Complaint includes many side by side comparison’s of Greenfield’s photos and Pankey’s paintings as well as charts listing infringed and infringing works. Greenfield’s counsel is Andrew Berger with Tannenbaum Helpern Syracuse & Hirschtritt LLP.

Source: Complaint, Greenfield v. Pankey, 1:13-cv-09025-PGG  (S.D.N.Y. Dec. 27, 2013)

*Disclaimer

This article is intended as general information, not legal advice, and is no substitute for seeking representation.

7 thoughts on “New Copyright Infringement Case: Greenfield v. Pankey

    Mario Gonzalez said:
    January 31, 2014 at 12:10 pm

    This would have been a simple collaborative effort showcasing Greenfield’s compositional genius. I hope that this can be settled and that Pankey’s derivative works are not destroyed. This flatters Greenfield in a pretty impressive way, assuming the proceeds are properly shared and derivative credit properly given.

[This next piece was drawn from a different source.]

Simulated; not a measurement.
{"formula": "MgHgZn2S4", "space_group": "I-42m", "property": "point defect", "of": {"defect": "Al on Zn's site"}, "method": {"name": "r²SCAN supercell at one k-point, searched from several starting structures in PBEsol, corrected for its size, and set against HSE06's band edges", "program": "VASP 6.6.1, with our DFT code for the band edges and the permittivity, and pydefect 0.10.1 for the correction"}, "notes": ["Charges from +1 to −1 were calculated, in a supercell of 48 atoms whose images lie 10.4 Å apart. There, at one mean-value k-point, away from Γ, VASP relaxed eleven defect structures with PBEsol, and then, with r²SCAN, the best at each charge that the defect held. A relaxation stops, often at its first step in the second functional, once it is predicted to gain under 4 meV more in the first or 8 meV in the second, and that gain is counted. One that runs out of steps may have up to 50 meV left. The size correction (after Kumagai and Oba) uses a static permittivity of 9.9.", "The remaining notes are on the crystal's structure and ground state.", "The gap in r²SCAN is typically 20 to 30% too narrow, by our tests."], "caution": "Some of these results are doubtful; see the notes after them.", "structure": {"cell": {"a": 5.544, "c": 11.337}, "sites": [["Mg", "2a", 0, 0, 0], ["Hg", "2b", 0, 0, 0.5], ["Zn", "4d", 0, 0.5, 0.25], ["S", "8i", 0.2406, 0.2406, 0.1358]], "relaxed_in": "r²SCAN", "starting_structure": "a calculated one from the Alexandria database"}, "values": {"host_band_gap_eV": 2.68, "stable_charges": [1, 0], "transition_levels": [{"charges": "+1/0", "above_valence_band_eV": 2.65, "below_conduction_band_eV": 0.03, "kind": "shallow donor"}], "formation_energy_with_fermi_level_at_valence_band_top_eV": {"+1": -1.43, "0": 1.22, "-1": 4.42}, "formation_energy_with_fermi_level_in_mid_gap_eV": -0.09, "growth_for_these_energies": {"favours_the_defect": "most", "chemical_potentials_from_elements_at_0_K_eV": {"Al": -2.51, "Zn": -1.48}, "in_equilibrium_with": ["the phases into which the crystal would decompose, in its place", "elemental Hg", "solid HgS from the Materials Project", "solid ZnS from the Materials Project", "solid ZnAl₂S₄ from the Materials Project"]}}, "ground_state": {"method": "r²SCAN", "program": "our DFT code", "energy_above_hull_meV_per_atom": 31, "magnetic_order": "none"}, "notes_on_the_results": {"notes": ["Aligned by the mean electrostatic potential, HSE06's valence-band top lies 0.42 eV below r²SCAN's, and its conduction-band bottom 0.19 eV above r²SCAN's, whose gap is 2.07 eV with the supercell's settings. These values leave out spin–orbit coupling, which hardly changes the ground state's gap. Unless it is said below, a deep level stays put while those edges move, so its depth changes by that edge's shift.", "The level (+1/0) is shallow: no deeper state of its electron was found by a search that began in PBEsol, and a hydrogen-like model with a calculated band mass of 0.22 free-electron masses binds it by roughly 0.03 eV. No negative state was found to be stable in the gap (though the crossing (+1/−1) lies only 0.25 eV inside the conduction band).", "At a charge of +1, it has 4 S at 2.27 Å, where Zn had 4 S at 2.35 Å.", "At a charge of −1 it or the atoms near it can rearrange, but the best such structure that was found misses being stable by 0.52 eV where it comes nearest: it has 4 S at 2.30 to 2.44 Å and 1 Hg at 2.63 Å, where Zn had 4 S at 2.35 Å, and lies 0.3 Å off the site, and one Hg atom has moved 1.4 Å towards the defect's site.", "These energies put the crystal 31 meV per atom above its competing phases of other formulas, so it is taken as level with them, which narrows the chemical potentials' range or fixes them.", "With the Fermi level less than 1.43 eV above the valence-band top its energy is below zero, so it would form until it had pushed the Fermi level back.", "Only the nearest neighbours are listed, so longer bonds may be left out. HSE06 often makes so wide a gap too narrow, by a few tenths of an eV or, in the widest, by over 2 eV, so levels may lie further from one edge or both than is given, and one just inside the true gap may be missed. The edges' error also passes into the formation energies of charged states, and of those with a shallow or localised carrier."], "on_the_method": {"known_error": "Twenty donors' levels were 0.15 eV from measured ones on average, but the seven deeper than 0.1 eV were 0.4 off and the worst 1.4; formation energies were 0.5 eV off for Schottky and Frenkel pairs, nearly all in halides, and a like calculation of neutral oxygen vacancies was 0.8 eV off."}}, "run_times": {"this_property": ["Our DFT code, r²SCAN single point (8 atoms, 75 k-points): 6 s on 4 vCPUs (AMD EPYC).", "Our DFT code, HSE06 single point (8 atoms, 75 k-points): 24 s on 16 vCPUs (AMD EPYC).", "Our DFT code, r²SCAN single point with band energies (8 atoms, 147 k-points, bands at 4 k-points): 8 s on 4 vCPUs (AMD EPYC).", "Our DFT code, r²SCAN DFPT Γ-point phonons, permittivity and Born charges with their ground state (8 atoms, 5×5×5 k-mesh, further k-points of its own for the field's response): 35 s on 16 vCPUs (AMD EPYC).", "pydefect, finite-size charge corrections, 14 runs: 2 to 3 s each on 4 vCPUs (AMD EPYC), summing to 33 s.", "Its runs, timed or not, include those on the perfect crystal, and any on an element, but not those behind its hull of competing phases."]}}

      Irina Tarsis, Esq. responded:
      January 31, 2014 at 3:00 pm

      Thanks for your comment, Mario. Your points regarding profit sharing and settling out of court are valid and worth exploring. Greenfield does have valid copyright to her photographs and Pankey, having copied them without getting a license, will have a hard time proving that her use of the photographs was transformative. For example, see Cariou v. Prince, 11-1197-cv. (2nd Cir, 2013).

        Gisela Gaffoglio said:
        February 24, 2014 at 8:18 pm

        In addition to sharing the profits, in most countries, a derivative work requires the previous authorization of the authour of the original work. Is that so in the US?

        Irina Tarsis, Esq. responded:
        March 9, 2014 at 2:50 pm

        There is no fast rule about obtaining authorization from the original author to create “derivative works”. If copyright is infringed, the the original author may seek damages. Some copyright owners benefit from protection of collecting agencies, for example VAGA (http://vagarights.com/) and ASCAP (http://www.ascap.com/) but the protection is not universal or guaranteed.

        Gisela Gaffoglio said:
        March 9, 2014 at 4:49 pm

        Thank you so much for your answer Irina. In my Argentina all derivative works has to be authorized by the author if not copyright is infringed and the authour can seek damages. If I understood right this authotization from the author od the original work is not always required? Must the authour of the derivative work share profits with the authour of the original?

    […] works for items such as postcards, posters, and other public consumables.” In another recent law suit, photographer Lois Greenfield, sued painter Jill Pankey, alleging that Pankey appropriated 33 of […]

    Gisela Gaffoglio said:
    February 24, 2014 at 8:23 pm

    If Pankey had duly cited Greenfield, indicating the title of the name of the authour and the title of the work he was using,, this could be deemed “derecho de cita” or fair use in common law countries.